▶ _WORK TO BE COMPLETED_: Lines from the line with "volume 24.2 Å3/atom" to the line with "-2.12 eV per atom" in the entries below, and only those, must be output exactly, with both ends included.

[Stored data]
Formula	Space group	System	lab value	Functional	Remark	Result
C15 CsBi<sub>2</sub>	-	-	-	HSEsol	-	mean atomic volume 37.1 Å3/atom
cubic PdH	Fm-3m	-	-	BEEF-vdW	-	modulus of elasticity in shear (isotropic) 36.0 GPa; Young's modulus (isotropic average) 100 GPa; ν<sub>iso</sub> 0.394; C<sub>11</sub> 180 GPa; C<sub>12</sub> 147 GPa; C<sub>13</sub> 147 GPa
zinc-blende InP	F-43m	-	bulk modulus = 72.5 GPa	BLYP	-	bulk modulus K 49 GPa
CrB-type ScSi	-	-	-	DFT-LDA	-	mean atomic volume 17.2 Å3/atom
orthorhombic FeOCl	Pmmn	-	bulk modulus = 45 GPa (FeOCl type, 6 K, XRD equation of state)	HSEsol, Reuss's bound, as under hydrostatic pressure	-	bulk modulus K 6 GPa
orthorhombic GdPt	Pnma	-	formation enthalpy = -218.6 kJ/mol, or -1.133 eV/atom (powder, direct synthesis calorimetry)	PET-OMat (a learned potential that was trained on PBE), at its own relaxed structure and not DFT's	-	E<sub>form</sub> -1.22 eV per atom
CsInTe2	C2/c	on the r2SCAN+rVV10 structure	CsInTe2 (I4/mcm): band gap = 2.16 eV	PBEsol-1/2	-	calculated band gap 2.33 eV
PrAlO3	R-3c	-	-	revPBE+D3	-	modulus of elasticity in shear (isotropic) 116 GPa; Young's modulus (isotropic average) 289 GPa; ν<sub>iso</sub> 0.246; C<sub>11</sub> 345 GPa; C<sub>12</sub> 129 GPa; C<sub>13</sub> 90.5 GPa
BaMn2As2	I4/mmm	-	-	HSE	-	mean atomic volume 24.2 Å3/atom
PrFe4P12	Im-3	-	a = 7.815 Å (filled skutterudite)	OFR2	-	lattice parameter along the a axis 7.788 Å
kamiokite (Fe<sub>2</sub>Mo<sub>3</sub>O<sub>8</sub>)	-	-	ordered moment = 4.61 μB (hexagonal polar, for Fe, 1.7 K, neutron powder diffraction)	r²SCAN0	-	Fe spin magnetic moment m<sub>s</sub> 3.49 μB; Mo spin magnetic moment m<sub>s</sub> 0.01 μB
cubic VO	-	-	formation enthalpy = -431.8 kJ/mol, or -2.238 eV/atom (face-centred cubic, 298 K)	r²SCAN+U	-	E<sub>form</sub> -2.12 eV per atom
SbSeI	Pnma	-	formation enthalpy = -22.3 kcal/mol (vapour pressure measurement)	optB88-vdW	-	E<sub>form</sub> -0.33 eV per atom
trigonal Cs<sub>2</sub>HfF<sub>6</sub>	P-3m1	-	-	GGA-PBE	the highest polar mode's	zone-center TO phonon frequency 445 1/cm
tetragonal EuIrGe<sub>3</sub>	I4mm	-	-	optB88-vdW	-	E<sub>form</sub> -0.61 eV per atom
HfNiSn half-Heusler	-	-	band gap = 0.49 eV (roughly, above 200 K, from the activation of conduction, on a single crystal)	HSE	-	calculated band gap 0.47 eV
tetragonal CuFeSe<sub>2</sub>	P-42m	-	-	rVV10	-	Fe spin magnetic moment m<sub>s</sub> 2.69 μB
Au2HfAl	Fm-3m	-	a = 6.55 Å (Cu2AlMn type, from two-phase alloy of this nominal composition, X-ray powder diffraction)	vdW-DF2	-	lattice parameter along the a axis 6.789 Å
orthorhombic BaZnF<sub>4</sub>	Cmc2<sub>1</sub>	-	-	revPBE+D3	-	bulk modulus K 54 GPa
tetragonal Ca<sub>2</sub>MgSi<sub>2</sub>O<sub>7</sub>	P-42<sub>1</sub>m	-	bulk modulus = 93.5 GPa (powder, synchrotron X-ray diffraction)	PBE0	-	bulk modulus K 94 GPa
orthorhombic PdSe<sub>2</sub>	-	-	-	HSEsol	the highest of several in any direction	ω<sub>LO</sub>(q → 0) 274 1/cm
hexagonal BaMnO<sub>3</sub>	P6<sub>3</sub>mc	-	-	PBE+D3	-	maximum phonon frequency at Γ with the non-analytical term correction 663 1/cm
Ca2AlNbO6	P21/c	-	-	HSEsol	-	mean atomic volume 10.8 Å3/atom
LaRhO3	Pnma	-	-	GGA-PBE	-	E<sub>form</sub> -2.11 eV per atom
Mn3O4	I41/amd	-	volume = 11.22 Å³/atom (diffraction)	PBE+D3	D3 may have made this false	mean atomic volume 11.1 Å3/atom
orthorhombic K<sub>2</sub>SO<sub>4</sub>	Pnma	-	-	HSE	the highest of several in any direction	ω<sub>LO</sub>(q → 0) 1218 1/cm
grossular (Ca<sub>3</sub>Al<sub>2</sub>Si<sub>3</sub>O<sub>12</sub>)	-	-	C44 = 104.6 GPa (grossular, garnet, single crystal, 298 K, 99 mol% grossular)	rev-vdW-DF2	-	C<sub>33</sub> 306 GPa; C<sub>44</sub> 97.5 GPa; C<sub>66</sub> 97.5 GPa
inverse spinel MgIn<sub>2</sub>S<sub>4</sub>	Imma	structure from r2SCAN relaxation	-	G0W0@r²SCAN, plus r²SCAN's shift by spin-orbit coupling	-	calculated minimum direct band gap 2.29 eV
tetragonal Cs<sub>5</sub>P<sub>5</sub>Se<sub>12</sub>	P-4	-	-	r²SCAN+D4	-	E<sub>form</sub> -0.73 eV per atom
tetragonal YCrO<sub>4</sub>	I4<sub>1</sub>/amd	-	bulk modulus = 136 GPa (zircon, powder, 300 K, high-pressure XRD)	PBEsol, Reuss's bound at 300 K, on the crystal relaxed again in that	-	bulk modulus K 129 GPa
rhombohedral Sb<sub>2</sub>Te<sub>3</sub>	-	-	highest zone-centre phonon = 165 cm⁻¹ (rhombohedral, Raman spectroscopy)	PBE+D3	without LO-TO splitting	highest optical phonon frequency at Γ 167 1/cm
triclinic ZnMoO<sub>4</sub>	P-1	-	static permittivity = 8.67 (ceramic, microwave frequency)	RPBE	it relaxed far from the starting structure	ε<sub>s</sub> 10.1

---

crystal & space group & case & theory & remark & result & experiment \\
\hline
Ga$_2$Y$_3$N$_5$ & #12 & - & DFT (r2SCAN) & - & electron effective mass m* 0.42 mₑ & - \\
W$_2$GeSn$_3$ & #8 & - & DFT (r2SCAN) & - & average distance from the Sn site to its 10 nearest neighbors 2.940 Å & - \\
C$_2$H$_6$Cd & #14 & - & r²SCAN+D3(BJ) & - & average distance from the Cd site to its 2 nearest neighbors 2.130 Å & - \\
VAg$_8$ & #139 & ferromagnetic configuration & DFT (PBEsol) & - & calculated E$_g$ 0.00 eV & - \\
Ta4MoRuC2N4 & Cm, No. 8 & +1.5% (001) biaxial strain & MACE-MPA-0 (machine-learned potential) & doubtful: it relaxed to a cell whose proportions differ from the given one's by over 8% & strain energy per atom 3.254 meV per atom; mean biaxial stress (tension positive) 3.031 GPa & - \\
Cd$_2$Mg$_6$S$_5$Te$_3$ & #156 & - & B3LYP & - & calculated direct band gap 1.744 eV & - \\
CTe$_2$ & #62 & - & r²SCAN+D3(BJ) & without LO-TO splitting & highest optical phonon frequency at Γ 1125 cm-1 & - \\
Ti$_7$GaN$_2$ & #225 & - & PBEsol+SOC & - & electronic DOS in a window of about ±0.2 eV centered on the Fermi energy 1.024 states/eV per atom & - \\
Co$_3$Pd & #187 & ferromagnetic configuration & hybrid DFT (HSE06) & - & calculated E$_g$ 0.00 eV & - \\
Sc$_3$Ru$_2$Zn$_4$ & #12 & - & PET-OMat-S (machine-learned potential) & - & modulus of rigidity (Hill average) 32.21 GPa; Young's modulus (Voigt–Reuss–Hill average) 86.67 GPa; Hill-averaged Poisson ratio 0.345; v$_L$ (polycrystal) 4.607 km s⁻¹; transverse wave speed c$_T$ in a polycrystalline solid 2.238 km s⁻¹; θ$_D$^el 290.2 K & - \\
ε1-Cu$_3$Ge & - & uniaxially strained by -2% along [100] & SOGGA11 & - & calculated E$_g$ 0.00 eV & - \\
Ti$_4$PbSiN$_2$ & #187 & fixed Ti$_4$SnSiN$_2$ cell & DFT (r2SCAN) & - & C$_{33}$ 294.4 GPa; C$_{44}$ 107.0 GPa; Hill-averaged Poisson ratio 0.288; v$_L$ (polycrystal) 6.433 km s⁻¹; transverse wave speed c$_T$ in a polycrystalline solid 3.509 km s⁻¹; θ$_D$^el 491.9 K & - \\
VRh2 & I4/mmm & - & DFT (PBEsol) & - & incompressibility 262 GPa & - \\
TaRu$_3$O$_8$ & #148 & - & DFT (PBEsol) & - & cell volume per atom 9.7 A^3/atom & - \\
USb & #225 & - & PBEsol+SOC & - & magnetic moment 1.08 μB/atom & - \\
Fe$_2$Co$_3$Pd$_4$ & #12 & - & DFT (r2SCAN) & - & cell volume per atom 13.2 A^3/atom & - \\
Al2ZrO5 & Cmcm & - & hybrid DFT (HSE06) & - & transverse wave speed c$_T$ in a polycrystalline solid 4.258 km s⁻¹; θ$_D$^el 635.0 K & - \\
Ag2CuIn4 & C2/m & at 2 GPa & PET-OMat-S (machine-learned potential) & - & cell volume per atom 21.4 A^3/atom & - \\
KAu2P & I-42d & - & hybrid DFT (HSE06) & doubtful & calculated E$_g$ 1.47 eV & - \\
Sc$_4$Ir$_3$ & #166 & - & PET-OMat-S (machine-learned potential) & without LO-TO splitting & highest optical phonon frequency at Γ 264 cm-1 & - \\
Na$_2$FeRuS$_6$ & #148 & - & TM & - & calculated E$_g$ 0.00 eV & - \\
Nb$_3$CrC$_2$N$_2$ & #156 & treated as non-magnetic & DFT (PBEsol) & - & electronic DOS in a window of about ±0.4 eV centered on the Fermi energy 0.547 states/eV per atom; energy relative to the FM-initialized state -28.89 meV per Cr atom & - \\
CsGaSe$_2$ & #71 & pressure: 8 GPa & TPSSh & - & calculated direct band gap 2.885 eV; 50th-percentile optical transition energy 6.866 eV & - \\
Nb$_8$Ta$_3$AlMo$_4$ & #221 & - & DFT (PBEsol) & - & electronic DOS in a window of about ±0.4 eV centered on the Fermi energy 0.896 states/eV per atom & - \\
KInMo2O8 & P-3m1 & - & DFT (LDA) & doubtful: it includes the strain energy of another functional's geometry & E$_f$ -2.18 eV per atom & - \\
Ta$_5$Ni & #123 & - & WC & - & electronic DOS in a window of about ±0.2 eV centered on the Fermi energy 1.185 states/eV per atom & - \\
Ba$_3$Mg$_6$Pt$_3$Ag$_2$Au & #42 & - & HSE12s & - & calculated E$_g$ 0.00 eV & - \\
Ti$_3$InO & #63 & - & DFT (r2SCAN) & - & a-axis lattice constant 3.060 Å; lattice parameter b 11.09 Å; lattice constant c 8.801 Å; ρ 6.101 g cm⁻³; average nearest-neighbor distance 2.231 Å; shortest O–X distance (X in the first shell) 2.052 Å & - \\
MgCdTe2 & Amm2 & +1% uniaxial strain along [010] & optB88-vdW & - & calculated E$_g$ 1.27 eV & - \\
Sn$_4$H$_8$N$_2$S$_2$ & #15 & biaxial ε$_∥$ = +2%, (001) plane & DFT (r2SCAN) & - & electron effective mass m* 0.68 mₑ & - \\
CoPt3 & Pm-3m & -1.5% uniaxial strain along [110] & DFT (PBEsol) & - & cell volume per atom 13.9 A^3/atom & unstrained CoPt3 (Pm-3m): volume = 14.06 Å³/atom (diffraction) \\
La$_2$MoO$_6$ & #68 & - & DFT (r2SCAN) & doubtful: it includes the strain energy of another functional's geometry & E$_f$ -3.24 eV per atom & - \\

▶ _FINISHED EXERCISE_:
BaMn2As2	I4/mmm	-	-	HSE	-	mean atomic volume 24.2 Å3/atom
PrFe4P12	Im-3	-	a = 7.815 Å (filled skutterudite)	OFR2	-	lattice parameter along the a axis 7.788 Å
kamiokite (Fe<sub>2</sub>Mo<sub>3</sub>O<sub>8</sub>)	-	-	ordered moment = 4.61 μB (hexagonal polar, for Fe, 1.7 K, neutron powder diffraction)	r²SCAN0	-	Fe spin magnetic moment m<sub>s</sub> 3.49 μB; Mo spin magnetic moment m<sub>s</sub> 0.01 μB
cubic VO	-	-	formation enthalpy = -431.8 kJ/mol, or -2.238 eV/atom (face-centred cubic, 298 K)	r²SCAN+U	-	E<sub>form</sub> -2.12 eV per atom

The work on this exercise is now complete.